**Assignment:** Return the listing beneath precisely, with every line intact.
--- START ---
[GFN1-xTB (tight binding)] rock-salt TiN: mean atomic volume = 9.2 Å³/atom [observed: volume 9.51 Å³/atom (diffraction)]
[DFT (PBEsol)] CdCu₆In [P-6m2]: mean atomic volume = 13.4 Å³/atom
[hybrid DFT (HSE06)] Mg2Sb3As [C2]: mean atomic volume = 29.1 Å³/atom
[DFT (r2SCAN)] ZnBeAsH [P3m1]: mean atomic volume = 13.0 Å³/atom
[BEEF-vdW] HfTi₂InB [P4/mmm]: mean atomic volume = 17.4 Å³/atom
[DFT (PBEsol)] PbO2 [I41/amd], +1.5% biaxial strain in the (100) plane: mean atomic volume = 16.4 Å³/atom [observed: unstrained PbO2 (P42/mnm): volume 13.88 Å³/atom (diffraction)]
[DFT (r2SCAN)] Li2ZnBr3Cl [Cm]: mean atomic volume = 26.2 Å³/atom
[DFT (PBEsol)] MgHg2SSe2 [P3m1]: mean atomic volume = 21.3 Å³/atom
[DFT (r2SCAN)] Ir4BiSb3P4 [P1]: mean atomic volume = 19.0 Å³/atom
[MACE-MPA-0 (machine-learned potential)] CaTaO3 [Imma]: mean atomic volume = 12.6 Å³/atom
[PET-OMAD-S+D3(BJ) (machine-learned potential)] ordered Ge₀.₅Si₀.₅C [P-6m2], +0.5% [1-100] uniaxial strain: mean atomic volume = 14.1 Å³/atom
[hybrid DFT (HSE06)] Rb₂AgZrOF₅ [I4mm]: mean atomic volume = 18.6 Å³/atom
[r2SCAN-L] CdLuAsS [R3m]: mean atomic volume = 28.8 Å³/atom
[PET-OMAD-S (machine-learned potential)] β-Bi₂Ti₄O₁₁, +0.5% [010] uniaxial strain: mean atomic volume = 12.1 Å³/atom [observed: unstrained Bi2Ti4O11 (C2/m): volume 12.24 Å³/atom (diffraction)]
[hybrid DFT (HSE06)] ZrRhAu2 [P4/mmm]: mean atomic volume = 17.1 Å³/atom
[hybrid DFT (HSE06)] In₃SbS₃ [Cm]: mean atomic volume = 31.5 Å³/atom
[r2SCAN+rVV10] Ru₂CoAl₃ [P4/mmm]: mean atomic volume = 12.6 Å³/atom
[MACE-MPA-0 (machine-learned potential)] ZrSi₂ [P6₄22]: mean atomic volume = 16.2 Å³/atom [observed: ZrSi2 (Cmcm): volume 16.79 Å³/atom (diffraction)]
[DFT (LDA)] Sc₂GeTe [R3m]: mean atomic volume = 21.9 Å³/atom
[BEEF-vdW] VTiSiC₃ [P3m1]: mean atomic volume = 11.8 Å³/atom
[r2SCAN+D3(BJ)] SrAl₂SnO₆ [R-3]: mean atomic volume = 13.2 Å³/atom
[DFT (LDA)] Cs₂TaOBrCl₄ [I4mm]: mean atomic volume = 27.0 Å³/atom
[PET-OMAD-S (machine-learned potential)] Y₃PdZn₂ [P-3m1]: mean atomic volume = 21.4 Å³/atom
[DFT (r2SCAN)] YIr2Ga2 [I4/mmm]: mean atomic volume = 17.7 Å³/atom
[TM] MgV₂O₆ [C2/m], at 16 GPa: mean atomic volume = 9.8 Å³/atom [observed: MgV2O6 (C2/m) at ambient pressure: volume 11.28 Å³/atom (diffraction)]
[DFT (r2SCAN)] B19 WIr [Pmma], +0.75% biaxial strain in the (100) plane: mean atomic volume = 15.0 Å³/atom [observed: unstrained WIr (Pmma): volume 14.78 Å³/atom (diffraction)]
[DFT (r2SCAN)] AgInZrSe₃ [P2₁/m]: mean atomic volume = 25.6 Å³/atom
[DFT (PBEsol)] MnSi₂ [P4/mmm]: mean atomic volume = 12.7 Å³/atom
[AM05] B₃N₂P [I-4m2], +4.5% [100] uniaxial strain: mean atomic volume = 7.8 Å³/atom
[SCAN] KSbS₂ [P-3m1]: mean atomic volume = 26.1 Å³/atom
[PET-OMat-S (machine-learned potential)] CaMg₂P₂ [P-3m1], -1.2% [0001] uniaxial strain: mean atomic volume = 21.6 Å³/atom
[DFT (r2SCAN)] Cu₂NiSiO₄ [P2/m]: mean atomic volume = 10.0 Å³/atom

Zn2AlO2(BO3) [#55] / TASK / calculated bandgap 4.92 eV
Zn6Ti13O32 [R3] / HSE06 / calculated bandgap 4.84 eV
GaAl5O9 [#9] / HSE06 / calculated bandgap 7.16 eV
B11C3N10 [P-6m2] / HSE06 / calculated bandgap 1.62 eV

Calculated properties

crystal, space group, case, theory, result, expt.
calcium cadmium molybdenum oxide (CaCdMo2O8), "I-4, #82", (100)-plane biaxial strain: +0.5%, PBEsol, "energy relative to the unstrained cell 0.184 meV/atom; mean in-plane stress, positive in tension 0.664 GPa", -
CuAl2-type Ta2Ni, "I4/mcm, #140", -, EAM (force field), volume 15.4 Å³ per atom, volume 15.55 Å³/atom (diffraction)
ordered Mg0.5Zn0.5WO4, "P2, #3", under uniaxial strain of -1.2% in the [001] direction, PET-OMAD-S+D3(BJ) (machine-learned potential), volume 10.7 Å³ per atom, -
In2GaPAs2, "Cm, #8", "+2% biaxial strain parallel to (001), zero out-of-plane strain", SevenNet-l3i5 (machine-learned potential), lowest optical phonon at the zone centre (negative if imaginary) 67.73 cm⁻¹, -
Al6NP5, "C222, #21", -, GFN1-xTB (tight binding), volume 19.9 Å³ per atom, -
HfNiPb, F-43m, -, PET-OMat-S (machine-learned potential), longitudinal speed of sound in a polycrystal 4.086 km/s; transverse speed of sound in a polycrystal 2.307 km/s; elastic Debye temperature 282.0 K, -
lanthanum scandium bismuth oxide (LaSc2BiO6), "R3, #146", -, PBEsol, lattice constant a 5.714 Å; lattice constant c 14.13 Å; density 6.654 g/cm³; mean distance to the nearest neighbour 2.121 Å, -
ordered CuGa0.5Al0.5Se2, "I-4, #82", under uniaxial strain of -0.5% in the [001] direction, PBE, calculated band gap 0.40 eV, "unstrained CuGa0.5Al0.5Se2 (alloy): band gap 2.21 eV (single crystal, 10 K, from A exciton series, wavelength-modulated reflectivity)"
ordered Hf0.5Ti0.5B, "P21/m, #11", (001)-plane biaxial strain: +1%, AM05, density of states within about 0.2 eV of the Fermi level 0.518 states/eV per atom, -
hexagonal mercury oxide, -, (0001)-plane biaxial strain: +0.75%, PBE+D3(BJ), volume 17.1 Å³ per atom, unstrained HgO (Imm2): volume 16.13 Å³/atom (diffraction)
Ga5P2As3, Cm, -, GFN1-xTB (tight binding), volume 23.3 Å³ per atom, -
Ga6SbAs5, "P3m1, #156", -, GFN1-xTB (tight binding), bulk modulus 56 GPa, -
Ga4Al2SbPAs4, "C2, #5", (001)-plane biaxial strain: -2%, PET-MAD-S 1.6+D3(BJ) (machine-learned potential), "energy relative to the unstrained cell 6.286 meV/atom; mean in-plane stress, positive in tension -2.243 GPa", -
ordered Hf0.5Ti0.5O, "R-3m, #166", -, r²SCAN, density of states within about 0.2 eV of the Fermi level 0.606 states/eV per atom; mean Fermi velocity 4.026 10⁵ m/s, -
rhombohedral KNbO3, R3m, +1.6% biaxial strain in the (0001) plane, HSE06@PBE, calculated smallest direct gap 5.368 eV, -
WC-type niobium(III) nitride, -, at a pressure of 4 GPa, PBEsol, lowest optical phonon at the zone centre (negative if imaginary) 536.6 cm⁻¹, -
--- END ---
**Written response:**
[GFN1-xTB (tight binding)] rock-salt TiN: mean atomic volume = 9.2 Å³/atom [observed: volume 9.51 Å³/atom (diffraction)]
[DFT (PBEsol)] CdCu₆In [P-6m2]: mean atomic volume = 13.4 Å³/atom
[hybrid DFT (HSE06)] Mg2Sb3As [C2]: mean atomic volume = 29.1 Å³/atom
[DFT (r2SCAN)] ZnBeAsH [P3m1]: mean atomic volume = 13.0 Å³/atom
[BEEF-vdW] HfTi₂InB [P4/mmm]: mean atomic volume = 17.4 Å³/atom
[DFT (PBEsol)] PbO2 [I41/amd], +1.5% biaxial strain in the (100) plane: mean atomic volume = 16.4 Å³/atom [observed: unstrained PbO2 (P42/mnm): volume 13.88 Å³/atom (diffraction)]
[DFT (r2SCAN)] Li2ZnBr3Cl [Cm]: mean atomic volume = 26.2 Å³/atom
[DFT (PBEsol)] MgHg2SSe2 [P3m1]: mean atomic volume = 21.3 Å³/atom
[DFT (r2SCAN)] Ir4BiSb3P4 [P1]: mean atomic volume = 19.0 Å³/atom
[MACE-MPA-0 (machine-learned potential)] CaTaO3 [Imma]: mean atomic volume = 12.6 Å³/atom
[PET-OMAD-S+D3(BJ) (machine-learned potential)] ordered Ge₀.₅Si₀.₅C [P-6m2], +0.5% [1-100] uniaxial strain: mean atomic volume = 14.1 Å³/atom
[hybrid DFT (HSE06)] Rb₂AgZrOF₅ [I4mm]: mean atomic volume = 18.6 Å³/atom
[r2SCAN-L] CdLuAsS [R3m]: mean atomic volume = 28.8 Å³/atom
[PET-OMAD-S (machine-learned potential)] β-Bi₂Ti₄O₁₁, +0.5% [010] uniaxial strain: mean atomic volume = 12.1 Å³/atom [observed: unstrained Bi2Ti4O11 (C2/m): volume 12.24 Å³/atom (diffraction)]
[hybrid DFT (HSE06)] ZrRhAu2 [P4/mmm]: mean atomic volume = 17.1 Å³/atom
[hybrid DFT (HSE06)] In₃SbS₃ [Cm]: mean atomic volume = 31.5 Å³/atom
[r2SCAN+rVV10] Ru₂CoAl₃ [P4/mmm]: mean atomic volume = 12.6 Å³/atom
[MACE-MPA-0 (machine-learned potential)] ZrSi₂ [P6₄22]: mean atomic volume = 16.2 Å³/atom [observed: ZrSi2 (Cmcm): volume 16.79 Å³/atom (diffraction)]
[DFT (LDA)] Sc₂GeTe [R3m]: mean atomic volume = 21.9 Å³/atom
[BEEF-vdW] VTiSiC₃ [P3m1]: mean atomic volume = 11.8 Å³/atom
[r2SCAN+D3(BJ)] SrAl₂SnO₆ [R-3]: mean atomic volume = 13.2 Å³/atom
[DFT (LDA)] Cs₂TaOBrCl₄ [I4mm]: mean atomic volume = 27.0 Å³/atom
[PET-OMAD-S (machine-learned potential)] Y₃PdZn₂ [P-3m1]: mean atomic volume = 21.4 Å³/atom
[DFT (r2SCAN)] YIr2Ga2 [I4/mmm]: mean atomic volume = 17.7 Å³/atom
[TM] MgV₂O₆ [C2/m], at 16 GPa: mean atomic volume = 9.8 Å³/atom [observed: MgV2O6 (C2/m) at ambient pressure: volume 11.28 Å³/atom (diffraction)]
[DFT (r2SCAN)] B19 WIr [Pmma], +0.75% biaxial strain in the (100) plane: mean atomic volume = 15.0 Å³/atom [observed: unstrained WIr (Pmma): volume 14.78 Å³/atom (diffraction)]
[DFT (r2SCAN)] AgInZrSe₃ [P2₁/m]: mean atomic volume = 25.6 Å³/atom
[DFT (PBEsol)] MnSi₂ [P4/mmm]: mean atomic volume = 12.7 Å³/atom
[AM05] B₃N₂P [I-4m2], +4.5% [100] uniaxial strain: mean atomic volume = 7.8 Å³/atom
[SCAN] KSbS₂ [P-3m1]: mean atomic volume = 26.1 Å³/atom
[PET-OMat-S (machine-learned potential)] CaMg₂P₂ [P-3m1], -1.2% [0001] uniaxial strain: mean atomic volume = 21.6 Å³/atom
[DFT (r2SCAN)] Cu₂NiSiO₄ [P2/m]: mean atomic volume = 10.0 Å³/atom

Zn2AlO2(BO3) [#55] / TASK / calculated bandgap 4.92 eV
Zn6Ti13O32 [R3] / HSE06 / calculated bandgap 4.84 eV
GaAl5O9 [#9] / HSE06 / calculated bandgap 7.16 eV
B11C3N10 [P-6m2] / HSE06 / calculated bandgap 1.62 eV

Calculated properties

crystal, space group, case, theory, result, expt.
calcium cadmium molybdenum oxide (CaCdMo2O8), "I-4, #82", (100)-plane biaxial strain: +0.5%, PBEsol, "energy relative to the unstrained cell 0.184 meV/atom; mean in-plane stress, positive in tension 0.664 GPa", -
CuAl2-type Ta2Ni, "I4/mcm, #140", -, EAM (force field), volume 15.4 Å³ per atom, volume 15.55 Å³/atom (diffraction)
ordered Mg0.5Zn0.5WO4, "P2, #3", under uniaxial strain of -1.2% in the [001] direction, PET-OMAD-S+D3(BJ) (machine-learned potential), volume 10.7 Å³ per atom, -
In2GaPAs2, "Cm, #8", "+2% biaxial strain parallel to (001), zero out-of-plane strain", SevenNet-l3i5 (machine-learned potential), lowest optical phonon at the zone centre (negative if imaginary) 67.73 cm⁻¹, -
Al6NP5, "C222, #21", -, GFN1-xTB (tight binding), volume 19.9 Å³ per atom, -
HfNiPb, F-43m, -, PET-OMat-S (machine-learned potential), longitudinal speed of sound in a polycrystal 4.086 km/s; transverse speed of sound in a polycrystal 2.307 km/s; elastic Debye temperature 282.0 K, -
lanthanum scandium bismuth oxide (LaSc2BiO6), "R3, #146", -, PBEsol, lattice constant a 5.714 Å; lattice constant c 14.13 Å; density 6.654 g/cm³; mean distance to the nearest neighbour 2.121 Å, -
ordered CuGa0.5Al0.5Se2, "I-4, #82", under uniaxial strain of -0.5% in the [001] direction, PBE, calculated band gap 0.40 eV, "unstrained CuGa0.5Al0.5Se2 (alloy): band gap 2.21 eV (single crystal, 10 K, from A exciton series, wavelength-modulated reflectivity)"
ordered Hf0.5Ti0.5B, "P21/m, #11", (001)-plane biaxial strain: +1%, AM05, density of states within about 0.2 eV of the Fermi level 0.518 states/eV per atom, -
hexagonal mercury oxide, -, (0001)-plane biaxial strain: +0.75%, PBE+D3(BJ), volume 17.1 Å³ per atom, unstrained HgO (Imm2): volume 16.13 Å³/atom (diffraction)
Ga5P2As3, Cm, -, GFN1-xTB (tight binding), volume 23.3 Å³ per atom, -
Ga6SbAs5, "P3m1, #156", -, GFN1-xTB (tight binding), bulk modulus 56 GPa, -
Ga4Al2SbPAs4, "C2, #5", (001)-plane biaxial strain: -2%, PET-MAD-S 1.6+D3(BJ) (machine-learned potential), "energy relative to the unstrained cell 6.286 meV/atom; mean in-plane stress, positive in tension -2.243 GPa", -
ordered Hf0.5Ti0.5O, "R-3m, #166", -, r²SCAN, density of states within about 0.2 eV of the Fermi level 0.606 states/eV per atom; mean Fermi velocity 4.026 10⁵ m/s, -
rhombohedral KNbO3, R3m, +1.6% biaxial strain in the (0001) plane, HSE06@PBE, calculated smallest direct gap 5.368 eV, -
WC-type niobium(III) nitride, -, at a pressure of 4 GPa, PBEsol, lowest optical phonon at the zone centre (negative if imaginary) 536.6 cm⁻¹, -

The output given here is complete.